▶ _Task details_: Every line below that mentions the word "r²SCAN" should be copied out.

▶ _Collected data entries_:
DFT results

optPBE-vdW run on NaN3 (I4/mcm, No. 140) finished: electron effective mass = 1.02 m_e
HISS run on Co2TaAl3 (Cmmm, No. 65) finished: calculated band gap = 0.00 eV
DFT results

At the HSE06 hybrid DFT level, InN₂Pa [R3m] shows a computed band gap Eg of 1.68 eV. According to r2SCAN meta-GGA, lanthanum trifluoride [Pnma] has a computed band gap Eg of 7.22 eV. Experimentally, LaF3 (P-3c1) has a band gap of 11.2 eV (at an unstated temperature). According to r2SCAN+rVV10, BeSiAs2 [Pna21] has a computed band gap Eg of 1.17 eV. According to r2SCAN meta-GGA, AsCsO₂Te₂Ti₄ [P4/mmm] has a computed band gap Eg of 0.00 eV.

First-principles data

r²SCAN predicts that Ba2CaSiO [C2/m] has a formation energy of -1.4 eV/atom.
r²SCAN gives ordered Hf0.5Ti0.5GeSi [C2, #5] a formation energy of -0.4 eV/atom.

▶ _Solution to this task_:
r²SCAN predicts that Ba2CaSiO [C2/m] has a formation energy of -1.4 eV/atom.
r²SCAN gives ordered Hf0.5Ti0.5GeSi [C2, #5] a formation energy of -0.4 eV/atom.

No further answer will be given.